If You're Having Trouble Expressing Your Feelings To Your Partner, Send These 7 Texts
If communicating your feelings to your boo is tricky enough in person, adding a screen in between you can feel like trying to navigate an obstacle course. Regardless of how much you love your boo or how long you've been dating, when you're having trouble expressing your feelings, texting can feel extra hard.
Texting can be a great way to communicate quickly and check in during the day. However, trying to unpack large emotional topics on such a little screen can sometimes prove to be, well, challenging. If you're not sure how you're feeling about something or you're feeling so many different things about something that it would be impossible to capture it all in a single text, asking your boo to speak in person or over the phone is always OK. Additionally, stating that you need more time to unpack where your head is at or letting your partner know that you will reach out when you are ready keeps everyone on the same page as you move through your relationship ups and downs.

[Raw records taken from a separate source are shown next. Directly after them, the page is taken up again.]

C2 Cr4 Ge3 La2 Si1 (I4mm) was studied in DFT (r2SCAN) (remark: doubtful: the cells may be in different spin or electronic states, so their differences needn't come from the stated change), where its maximum phonon frequency at Γ (simulation cell) equals 586.0 cm⁻¹.
Ba1 O3 Sn1 (Imma) was studied in DFT (r2SCAN), where its maximum phonon frequency at Γ (simulation cell) equals 754.0 cm⁻¹.
S2 Te1 Y2 (Immm) was studied in hybrid DFT (HSE06), where its maximum phonon frequency at Γ (simulation cell) equals 317.9 cm⁻¹.
Within PET-OMAD-S (machine-learned potential), MgCd2STe2 (C2) is found to have a maximum phonon frequency at Γ (simulation cell) of 288.2 cm⁻¹.
In experiments on unstrained Mn1 Te1 (NiAs type, P63/mmc), the ordered moment is 5 μB (for Mn). Within hybrid DFT (HSE06), Mn1 Te1 (Cmc21) (-2.4% isotropic strain within the (100) plane) is found to have a maximum phonon frequency at Γ (simulation cell) of 194.6 cm⁻¹, a largest on-site spin moment of 4.598 μB, an energy relative to the unstrained structure of 5.968 meV atom⁻¹ and a mean in-plane stress (negative in compression) of -1.190 GPa.
Br1 Cl2 Li3 (Imm2) was studied in DFT-PBEsol, where its maximum phonon frequency at Γ (simulation cell) equals 378.9 cm⁻¹.
Br1 Cl4 I1 Rb2 Se1 (I4mm) was studied in DFT-PBEsol, where its maximum phonon frequency at Γ (simulation cell) equals 264.5 cm⁻¹.
Within PET-OMat-S (machine-learned potential), B1 Ga1 Ti1 (P-6m2) is found to have a maximum phonon frequency at Γ (simulation cell) of 647.1 cm⁻¹.
Mg1 Pd1 (R-3m) was studied in DFT-PBEsol, where its maximum phonon frequency at Γ (simulation cell) equals 281.2 cm⁻¹.
Within hybrid DFT (HSE06), spinel MgGa2O4 is found to have a maximum phonon frequency at Γ (simulation cell) of 709.0 cm⁻¹.
Within rVV10, Zn4S3Te (Pmm2) is found to have a maximum phonon frequency at Γ (simulation cell) of 284.0 cm⁻¹.
Within PET-OMat-S+D3(BJ) (machine-learned potential), Br1 H1 I1 K1 (P63mc) is found to have a maximum phonon frequency at Γ (simulation cell) of 1459 cm⁻¹ and a KHBr2–KHI2 mixing energy (P63/mmc endmembers as reference) of 1.973 meV atom⁻¹.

Computed values

In experiments on ZrFe2 (Fd-3m), the density is 7.69 g/cm³. Within r2SCAN, C15 ZrFe2 [Fd-3m] is found to have a density of 7.53 g/cm³, a cohesive energy of 5.21 eV/atom and a states at Fermi level of 0.603 per eV per atom.
hexagonal perovskite MgBa₃Sb₂O₉ was studied in r2SCAN, where its density equals 6.36 g/cm³, its energy above competing phases equals -65 meV/atom and its cohesive energy equals 5.10 eV/atom.
Within r2SCAN+rVV10, SnCsBr₃ [Pna2₁, #33] is found to have an energy to give off solid Br of 1.33 eV per atom and a mass that the first step gives off as Br of 24.4 %.
TcAl₄ZnS₈ [Pmn2₁, #31] (double counting: following, kelvin: 600) was studied in PBEsol+DMFT at 600 K, where its magnetic ions' share of the states at the poorer edge of that gap equals 0.0 %.
Within r2SCANh, cubic PbTiO3 [Pm-3m] is found to have a net moment of 0.00 μB per atom.
CrCo₃KO₈ [Cm, #8] was studied in r2SCAN, where its energy of formation equals -1.59 eV per atom.
Within PBE, Sc₂MgO₄ [Fd-3m, #227] is found to have a volume of 12.2 Å³ per atom.
Ag₂Tl₂TeS [Pm, #6] was studied in r2SCAN+rVV10, where its bulk modulus equals 38 GPa.
IrSc₃C₄ [C2/m, #12] was studied in r2SCAN, where its net moment equals 0.00 μB per atom.
Within PBE, AgCs₃I₄ [P-42₁c, #114] is found to have a net moment of 0.00 μB per atom.
Lu₂YbTe₄ [R-3m, #166] was studied in r2SCAN+rVV10, where its volume equals 32.1 Å³ per atom.
Within r2SCAN, AlNiSi [I4/mmm, #139] is found to have a density of 4.55 g/cm³, a cohesive energy of 4.70 eV/atom and a states at Fermi level of 0.234 per eV per atom.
DFT results

Zn3Hg2S4Te (Imm2), -1.6% biaxial strain in the (001) plane; Stillinger-Weber (force field); volume per atom 23.2 Å^3/atom
TaW2N3 (R32, rhombohedral); HSE06; volume per atom 10.2 Å^3/atom
manganese monoarsenide (MnAs) (P6_3/mmc, hexagonal); PBEsol; DOS within ~0.2 eV of EF 0.732 states/eV per atom; mean carrier speed at the Fermi energy 3.329 10⁵ m/s; near-EF spin polarization -16.06 %; largest atomic spin magnetic moment 2.486 μB [observed: ordered moment = 3.4 μB (NiAs type, for Mn)]
PdNiPtSi2 (Pmc2_1, orthorhombic), +1.2% biaxial strain in the (100) plane; rMS-RPBEl; theoretical energy band gap 0.00 eV
Cu2Cr3TaS8 (R-3m, rhombohedral); r2SCAN+rVV10 (remark: not the ground state); DOS within ~0.4 eV of EF 0.125 states/eV per atom; near-EF spin polarization 20.02 %; largest atomic spin magnetic moment 2.855 μB
LuCuP2 (P4/nmm, tetragonal); HSE06; theoretical energy band gap 0.00 eV
Ti4VIn3 (I4/mmm, tetragonal), +1% uniaxial strain along [100]; SG4; volume per atom 17.6 Å^3/atom
C15 ScAl2 (Fd-3m, cubic); PBEsol; volume per atom 17.8 Å^3/atom
ScIr2In (Fm-3m, cubic); r²SCAN; lattice parameter a 6.428 angstrom; crystallographic density Dx 13.61 g/cm^3; avg. NN distance rNN 2.783 angstrom
LaAlHfO5 (C2/c, monoclinic); PBEsol; hole effective mass mh* harmonically averaged over directions 2.538 m_0; median optical transition energy 8.807 eV
Ag3PO4 (P-43n), +1.6% uniaxial strain along [001]; r²SCAN; volume per atom 13.7 Å^3/atom [observed: unstrained Ag3PO4 (P-43n): volume = 13.68 Å³/atom (diffraction)]
PdPtB (P2/m), +2.25% biaxial strain in the (001) plane; r2SCAN+SOC; DOS within ~0.2 eV of EF 0.283 states/eV per atom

Calculated properties

When a freestanding [2-1-10]-oriented nanowire, 1.21 nm in diameter, of Ru in P6₃/mmc, No. 194 (23 atoms per repeat) is calculated with RPBE on rescaled r2SCAN geometries (remark: functionals differ widely on its moments; its moments gain little, and may vanish with more k-points), the max. site magnetic moment is 0.00 μ_B.

When a C atom (bonded to 2 H, and to 3 Cu of the surface) of intact adsorbed CH2 on adsorbate-free Cu(111) (coverage 1.14 per nm²) is calculated with r2SCAN on r2SCAN+rVV10 geometries, the ground-state Bader charge of C is -0.54 e, the C Bader charge (core-hole state, incl. hole charge) is -1.24 e and the screening electrons gained by the adsorbate with the core hole (Bader count, which overstates charge transfer) is 0.97.

When atomic iodine adsorbed on the Si-terminated (112) surface of tetragonal MoSi₂ with 16.9 preadsorbed silicon atoms per nm² (1.24 nm² cell) is calculated with rev-vdW-DF2 (remark: the surface itself rearranges; the layer rearranges into a lower form than its reference; the layer has a lower arrangement that the search missed), the d_min(I–Si), adsorbate I to surface Si is 2.53 angstrom.

We ran DFT (r2SCAN) on the 12 O atoms (those within 4 Å of the defect) at an O vacancy (charge 0; the missing O was bonded to 3 In and 1 Zn; nearest metals In at 1.7 Å, Zn at 2.0 Å, In at 2.5 Å, In at 2.9 Å and In at 2.9 Å) in low-density amorphous InGaZnO₄ (5.53 g/cm³) (remark: not checked against measurements; a learned potential made the glass) and found that its average initial-state O 1s core-level binding energy shift relative to the same atoms in the defect-free structure is 0.01 eV.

If you need some inspiration, I've collected seven texts to send when you're struggling to express your feelings about something to your partner.
1. Can I call you?
If you have a lot of feelings about something but you're not sure how to articulate them or you have no idea exactly what it is you are feeling about something in the first place, crafting words together into a text message can feel impossible. Rather than stress about how your tone may be perceived or how you want to word something, ask your boo to speak on the phone. Literally talking to your partner can allow them to hear your voice inflections and better understand what you're feeling.
2. I need time to sit with my feelings about this, I'll reach out when I'm ready.
Texting can be extra stressful when you're feeling pressured to respond immediately. Rather than rush through whatever you're feeling or forcing yourself to say something when you're not sure what you want to say, tell your partner you need a minute to think about what you're feeling. Moreover, adding that you'll reach out when you're ready establishes that you can take all the time you need and that you're not dodging your boo by taking a while to reply.
3. I'm not sure how I feel, I'd love to talk more in person.
If a text conversation starts to get more intense or emotional than you'd prefer, offer to move the conversation to an in-person chat later in the day or week. Talking face-to-face will let your partner read your body language and see your face, and can give them extra insight into your feelings.
4. When you *insert specific thing* it makes me feel *insert specific feeling.*
This type of texts works for all sorts of emotions! Whether you feel super loved when your partner texts you good morning or you feel super ignored when your partner takes a day to reply to you, a cause and effect-like text can be straight to the point. Getting as specific as possible about a certain action and the specific feeling it provokes can help you express what's on your mind in little chunks.
5. I think you are so *insert compliment* and *insert compliment* and I am so happy to be with you.
If you totally love your boo and you're not always great at being affectionate or you're not sure your partner knows how much you care, try sending short compliments. Something like, "You are so cute and fun!" or, "I love how smart you are" is a great way to give them some loving in a short and sweet way.
6. I'm not feeling OK about *insert thing* and I need some time and space to think about it.
If your boo upset you and doesn't know it or you're sad about something and they think everything is fine, it can feel intimidating to express to them that you're not cool with whatever thing happened. Rather than pretending you're fine, or not bringing up that you're upset about something, saying something brief like, "Hey, I'm not OK about how our last conversation unfolded," establishes that you aren't feeling good without pressuring you to literally define how you're feeling.
7. It hurt my feelings when you, *insert action*
Being as concise yet specific as possible is another great way to open up to your partner when you're not feeling well about something. Rather than a long intro like, "I don't really know how to tell you this, and I'm sure you didn't mean it, but I'm kinda starting to feel like.... " getting straight into it with something like, "It hurt my feelings when you didn't make the dinner reservation," can get right at the heart of what you're feeling.
If talking about your feelings doesn't come easy to you, texting about them can sometimes feel impossible. If you're not feeling the messaging, ask your boo to speak in person or on the phone, or share that you need a day to get your thoughts together. You deserve all the time and space you need to express yourself, no matter what you're feeling.